> [Task directions]
Copy out the entries below precisely; nothing is to be omitted.

Top of Given information

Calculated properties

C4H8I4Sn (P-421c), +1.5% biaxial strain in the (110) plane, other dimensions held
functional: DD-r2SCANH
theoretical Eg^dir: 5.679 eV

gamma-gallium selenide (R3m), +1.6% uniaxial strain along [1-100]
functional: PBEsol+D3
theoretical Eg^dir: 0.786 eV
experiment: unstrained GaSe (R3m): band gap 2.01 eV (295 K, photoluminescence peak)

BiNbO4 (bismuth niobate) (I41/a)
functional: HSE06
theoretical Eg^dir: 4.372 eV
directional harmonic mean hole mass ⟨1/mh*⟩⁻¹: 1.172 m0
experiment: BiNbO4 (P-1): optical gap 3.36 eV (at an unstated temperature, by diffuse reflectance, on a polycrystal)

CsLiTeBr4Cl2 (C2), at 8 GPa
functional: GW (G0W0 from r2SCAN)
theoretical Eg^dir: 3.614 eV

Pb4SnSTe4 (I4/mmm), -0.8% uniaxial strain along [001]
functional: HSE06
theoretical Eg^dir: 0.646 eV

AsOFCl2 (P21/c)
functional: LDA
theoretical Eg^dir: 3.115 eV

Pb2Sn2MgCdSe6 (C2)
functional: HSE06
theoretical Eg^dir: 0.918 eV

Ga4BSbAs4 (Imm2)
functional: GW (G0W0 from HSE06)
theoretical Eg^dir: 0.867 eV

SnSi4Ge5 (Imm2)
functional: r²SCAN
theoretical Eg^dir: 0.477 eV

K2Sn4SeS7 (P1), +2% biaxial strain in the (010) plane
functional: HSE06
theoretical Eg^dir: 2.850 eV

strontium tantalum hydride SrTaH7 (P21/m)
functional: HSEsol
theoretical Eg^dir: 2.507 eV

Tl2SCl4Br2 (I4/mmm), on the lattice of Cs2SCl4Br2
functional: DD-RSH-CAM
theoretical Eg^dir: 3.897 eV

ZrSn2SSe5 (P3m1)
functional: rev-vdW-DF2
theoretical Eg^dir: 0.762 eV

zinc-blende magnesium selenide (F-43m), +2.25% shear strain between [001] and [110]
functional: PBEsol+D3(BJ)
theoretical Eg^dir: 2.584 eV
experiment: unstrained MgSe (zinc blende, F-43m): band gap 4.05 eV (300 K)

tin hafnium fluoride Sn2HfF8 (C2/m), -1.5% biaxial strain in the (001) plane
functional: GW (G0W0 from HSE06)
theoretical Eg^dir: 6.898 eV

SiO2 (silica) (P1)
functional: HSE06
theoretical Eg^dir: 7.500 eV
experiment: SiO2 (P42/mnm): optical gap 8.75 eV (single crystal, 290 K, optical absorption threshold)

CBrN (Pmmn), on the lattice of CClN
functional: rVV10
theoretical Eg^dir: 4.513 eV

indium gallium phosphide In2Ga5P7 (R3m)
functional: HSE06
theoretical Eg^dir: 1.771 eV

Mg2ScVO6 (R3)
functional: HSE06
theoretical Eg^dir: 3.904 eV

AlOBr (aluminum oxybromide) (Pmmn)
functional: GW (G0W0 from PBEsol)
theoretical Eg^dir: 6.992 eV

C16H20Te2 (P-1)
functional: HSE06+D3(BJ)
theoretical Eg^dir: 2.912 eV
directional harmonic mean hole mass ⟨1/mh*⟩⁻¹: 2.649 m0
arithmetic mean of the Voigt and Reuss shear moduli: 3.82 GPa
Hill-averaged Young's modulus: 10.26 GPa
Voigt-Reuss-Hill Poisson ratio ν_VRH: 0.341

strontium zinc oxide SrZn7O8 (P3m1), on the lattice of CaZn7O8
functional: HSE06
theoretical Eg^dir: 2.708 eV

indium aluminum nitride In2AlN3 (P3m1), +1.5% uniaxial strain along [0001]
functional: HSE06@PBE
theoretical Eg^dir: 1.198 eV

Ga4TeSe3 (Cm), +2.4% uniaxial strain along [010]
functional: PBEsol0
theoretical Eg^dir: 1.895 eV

Bottom of Given information

> [Solution for this exercise]
Calculated properties

C4H8I4Sn (P-421c), +1.5% biaxial strain in the (110) plane, other dimensions held
functional: DD-r2SCANH
theoretical Eg^dir: 5.679 eV

gamma-gallium selenide (R3m), +1.6% uniaxial strain along [1-100]
functional: PBEsol+D3
theoretical Eg^dir: 0.786 eV
experiment: unstrained GaSe (R3m): band gap 2.01 eV (295 K, photoluminescence peak)

BiNbO4 (bismuth niobate) (I41/a)
functional: HSE06
theoretical Eg^dir: 4.372 eV
directional harmonic mean hole mass ⟨1/mh*⟩⁻¹: 1.172 m0
experiment: BiNbO4 (P-1): optical gap 3.36 eV (at an unstated temperature, by diffuse reflectance, on a polycrystal)

CsLiTeBr4Cl2 (C2), at 8 GPa
functional: GW (G0W0 from r2SCAN)
theoretical Eg^dir: 3.614 eV

Pb4SnSTe4 (I4/mmm), -0.8% uniaxial strain along [001]
functional: HSE06
theoretical Eg^dir: 0.646 eV

AsOFCl2 (P21/c)
functional: LDA
theoretical Eg^dir: 3.115 eV

Pb2Sn2MgCdSe6 (C2)
functional: HSE06
theoretical Eg^dir: 0.918 eV

Ga4BSbAs4 (Imm2)
functional: GW (G0W0 from HSE06)
theoretical Eg^dir: 0.867 eV

SnSi4Ge5 (Imm2)
functional: r²SCAN
theoretical Eg^dir: 0.477 eV

K2Sn4SeS7 (P1), +2% biaxial strain in the (010) plane
functional: HSE06
theoretical Eg^dir: 2.850 eV

strontium tantalum hydride SrTaH7 (P21/m)
functional: HSEsol
theoretical Eg^dir: 2.507 eV

Tl2SCl4Br2 (I4/mmm), on the lattice of Cs2SCl4Br2
functional: DD-RSH-CAM
theoretical Eg^dir: 3.897 eV

ZrSn2SSe5 (P3m1)
functional: rev-vdW-DF2
theoretical Eg^dir: 0.762 eV

zinc-blende magnesium selenide (F-43m), +2.25% shear strain between [001] and [110]
functional: PBEsol+D3(BJ)
theoretical Eg^dir: 2.584 eV
experiment: unstrained MgSe (zinc blende, F-43m): band gap 4.05 eV (300 K)

tin hafnium fluoride Sn2HfF8 (C2/m), -1.5% biaxial strain in the (001) plane
functional: GW (G0W0 from HSE06)
theoretical Eg^dir: 6.898 eV

SiO2 (silica) (P1)
functional: HSE06
theoretical Eg^dir: 7.500 eV
experiment: SiO2 (P42/mnm): optical gap 8.75 eV (single crystal, 290 K, optical absorption threshold)

CBrN (Pmmn), on the lattice of CClN
functional: rVV10
theoretical Eg^dir: 4.513 eV

indium gallium phosphide In2Ga5P7 (R3m)
functional: HSE06
theoretical Eg^dir: 1.771 eV

Mg2ScVO6 (R3)
functional: HSE06
theoretical Eg^dir: 3.904 eV

AlOBr (aluminum oxybromide) (Pmmn)
functional: GW (G0W0 from PBEsol)
theoretical Eg^dir: 6.992 eV

C16H20Te2 (P-1)
functional: HSE06+D3(BJ)
theoretical Eg^dir: 2.912 eV
directional harmonic mean hole mass ⟨1/mh*⟩⁻¹: 2.649 m0
arithmetic mean of the Voigt and Reuss shear moduli: 3.82 GPa
Hill-averaged Young's modulus: 10.26 GPa
Voigt-Reuss-Hill Poisson ratio ν_VRH: 0.341

strontium zinc oxide SrZn7O8 (P3m1), on the lattice of CaZn7O8
functional: HSE06
theoretical Eg^dir: 2.708 eV

indium aluminum nitride In2AlN3 (P3m1), +1.5% uniaxial strain along [0001]
functional: HSE06@PBE
theoretical Eg^dir: 1.198 eV

Ga4TeSe3 (Cm), +2.4% uniaxial strain along [010]
functional: PBEsol0
theoretical Eg^dir: 1.895 eV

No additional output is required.